• **Work request**
Gather every line below where "theoretical" appears.

Stored data entries:
* * *

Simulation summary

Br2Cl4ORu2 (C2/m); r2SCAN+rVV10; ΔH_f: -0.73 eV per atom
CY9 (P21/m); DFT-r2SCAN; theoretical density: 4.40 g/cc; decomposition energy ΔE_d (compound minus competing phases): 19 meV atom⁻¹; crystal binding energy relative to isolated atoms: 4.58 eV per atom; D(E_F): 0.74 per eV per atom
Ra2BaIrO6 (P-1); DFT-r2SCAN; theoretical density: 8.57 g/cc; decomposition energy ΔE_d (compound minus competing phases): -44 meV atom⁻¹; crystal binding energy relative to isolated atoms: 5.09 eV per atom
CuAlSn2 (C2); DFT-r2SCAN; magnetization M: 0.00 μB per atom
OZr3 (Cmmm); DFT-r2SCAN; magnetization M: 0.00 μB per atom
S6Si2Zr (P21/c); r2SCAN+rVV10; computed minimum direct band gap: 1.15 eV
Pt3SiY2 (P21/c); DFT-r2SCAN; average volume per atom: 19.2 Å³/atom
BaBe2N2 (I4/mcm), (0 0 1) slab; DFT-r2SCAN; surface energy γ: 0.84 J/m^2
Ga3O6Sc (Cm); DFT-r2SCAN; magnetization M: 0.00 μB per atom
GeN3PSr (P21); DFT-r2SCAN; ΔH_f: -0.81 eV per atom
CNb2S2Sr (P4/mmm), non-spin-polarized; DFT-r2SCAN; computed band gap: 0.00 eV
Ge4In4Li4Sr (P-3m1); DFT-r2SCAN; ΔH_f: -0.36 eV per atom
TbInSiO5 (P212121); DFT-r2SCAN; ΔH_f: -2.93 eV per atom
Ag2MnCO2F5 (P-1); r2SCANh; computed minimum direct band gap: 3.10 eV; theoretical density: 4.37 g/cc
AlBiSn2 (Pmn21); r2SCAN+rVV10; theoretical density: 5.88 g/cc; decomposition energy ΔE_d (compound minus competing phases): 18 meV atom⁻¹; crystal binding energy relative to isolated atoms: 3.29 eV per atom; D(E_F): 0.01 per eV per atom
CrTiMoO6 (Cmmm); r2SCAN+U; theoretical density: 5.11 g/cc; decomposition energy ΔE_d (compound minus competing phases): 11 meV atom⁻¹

* * *

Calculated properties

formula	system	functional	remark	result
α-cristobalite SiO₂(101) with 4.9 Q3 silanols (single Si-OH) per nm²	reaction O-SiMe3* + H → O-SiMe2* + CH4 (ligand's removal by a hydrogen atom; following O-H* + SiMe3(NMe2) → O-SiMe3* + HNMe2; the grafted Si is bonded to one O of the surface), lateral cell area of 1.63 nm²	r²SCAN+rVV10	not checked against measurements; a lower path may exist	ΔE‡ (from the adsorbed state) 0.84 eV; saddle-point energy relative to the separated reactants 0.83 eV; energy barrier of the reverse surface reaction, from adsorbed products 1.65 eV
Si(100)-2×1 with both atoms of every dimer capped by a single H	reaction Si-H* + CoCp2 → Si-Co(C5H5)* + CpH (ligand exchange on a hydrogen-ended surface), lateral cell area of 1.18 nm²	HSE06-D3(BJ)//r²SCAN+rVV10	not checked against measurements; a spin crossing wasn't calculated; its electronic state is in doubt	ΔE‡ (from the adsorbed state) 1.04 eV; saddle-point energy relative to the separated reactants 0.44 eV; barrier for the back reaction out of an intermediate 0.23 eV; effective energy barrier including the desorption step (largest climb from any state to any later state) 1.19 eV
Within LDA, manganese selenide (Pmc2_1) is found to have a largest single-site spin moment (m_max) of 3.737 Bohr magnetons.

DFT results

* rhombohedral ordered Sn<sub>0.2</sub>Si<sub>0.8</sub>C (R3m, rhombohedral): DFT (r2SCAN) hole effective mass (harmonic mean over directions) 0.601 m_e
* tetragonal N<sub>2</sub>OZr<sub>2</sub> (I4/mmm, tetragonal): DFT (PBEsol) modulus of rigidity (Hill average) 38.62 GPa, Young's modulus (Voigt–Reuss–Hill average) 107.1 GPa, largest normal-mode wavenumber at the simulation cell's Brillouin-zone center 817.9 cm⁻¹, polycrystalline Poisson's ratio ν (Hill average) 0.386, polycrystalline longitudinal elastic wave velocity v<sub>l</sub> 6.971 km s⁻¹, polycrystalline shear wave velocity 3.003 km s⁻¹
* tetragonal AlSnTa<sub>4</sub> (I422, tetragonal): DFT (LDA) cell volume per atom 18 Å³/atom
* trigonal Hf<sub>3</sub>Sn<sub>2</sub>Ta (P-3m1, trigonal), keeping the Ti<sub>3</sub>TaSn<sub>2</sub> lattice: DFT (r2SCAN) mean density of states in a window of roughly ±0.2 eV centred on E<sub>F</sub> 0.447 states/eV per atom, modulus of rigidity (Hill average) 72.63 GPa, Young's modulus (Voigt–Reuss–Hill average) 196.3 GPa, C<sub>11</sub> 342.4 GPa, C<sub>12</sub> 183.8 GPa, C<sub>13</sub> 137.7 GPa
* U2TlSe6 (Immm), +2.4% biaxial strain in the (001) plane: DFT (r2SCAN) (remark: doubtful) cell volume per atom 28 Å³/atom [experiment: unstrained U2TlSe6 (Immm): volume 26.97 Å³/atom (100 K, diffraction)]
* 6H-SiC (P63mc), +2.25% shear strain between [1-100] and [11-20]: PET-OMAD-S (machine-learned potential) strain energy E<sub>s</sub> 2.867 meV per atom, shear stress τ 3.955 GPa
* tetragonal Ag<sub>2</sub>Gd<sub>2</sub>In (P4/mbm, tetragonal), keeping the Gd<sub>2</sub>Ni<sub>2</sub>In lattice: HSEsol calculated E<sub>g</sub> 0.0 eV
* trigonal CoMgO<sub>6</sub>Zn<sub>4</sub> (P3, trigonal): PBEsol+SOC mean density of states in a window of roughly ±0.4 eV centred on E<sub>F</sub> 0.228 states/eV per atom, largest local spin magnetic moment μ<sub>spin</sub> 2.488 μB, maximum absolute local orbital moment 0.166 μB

* * *

• **Solved exercise**
CY9 (P21/m); DFT-r2SCAN; theoretical density: 4.40 g/cc; decomposition energy ΔE_d (compound minus competing phases): 19 meV atom⁻¹; crystal binding energy relative to isolated atoms: 4.58 eV per atom; D(E_F): 0.74 per eV per atom
Ra2BaIrO6 (P-1); DFT-r2SCAN; theoretical density: 8.57 g/cc; decomposition energy ΔE_d (compound minus competing phases): -44 meV atom⁻¹; crystal binding energy relative to isolated atoms: 5.09 eV per atom
Ag2MnCO2F5 (P-1); r2SCANh; computed minimum direct band gap: 3.10 eV; theoretical density: 4.37 g/cc
AlBiSn2 (Pmn21); r2SCAN+rVV10; theoretical density: 5.88 g/cc; decomposition energy ΔE_d (compound minus competing phases): 18 meV atom⁻¹; crystal binding energy relative to isolated atoms: 3.29 eV per atom; D(E_F): 0.01 per eV per atom
CrTiMoO6 (Cmmm); r2SCAN+U; theoretical density: 5.11 g/cc; decomposition energy ΔE_d (compound minus competing phases): 11 meV atom⁻¹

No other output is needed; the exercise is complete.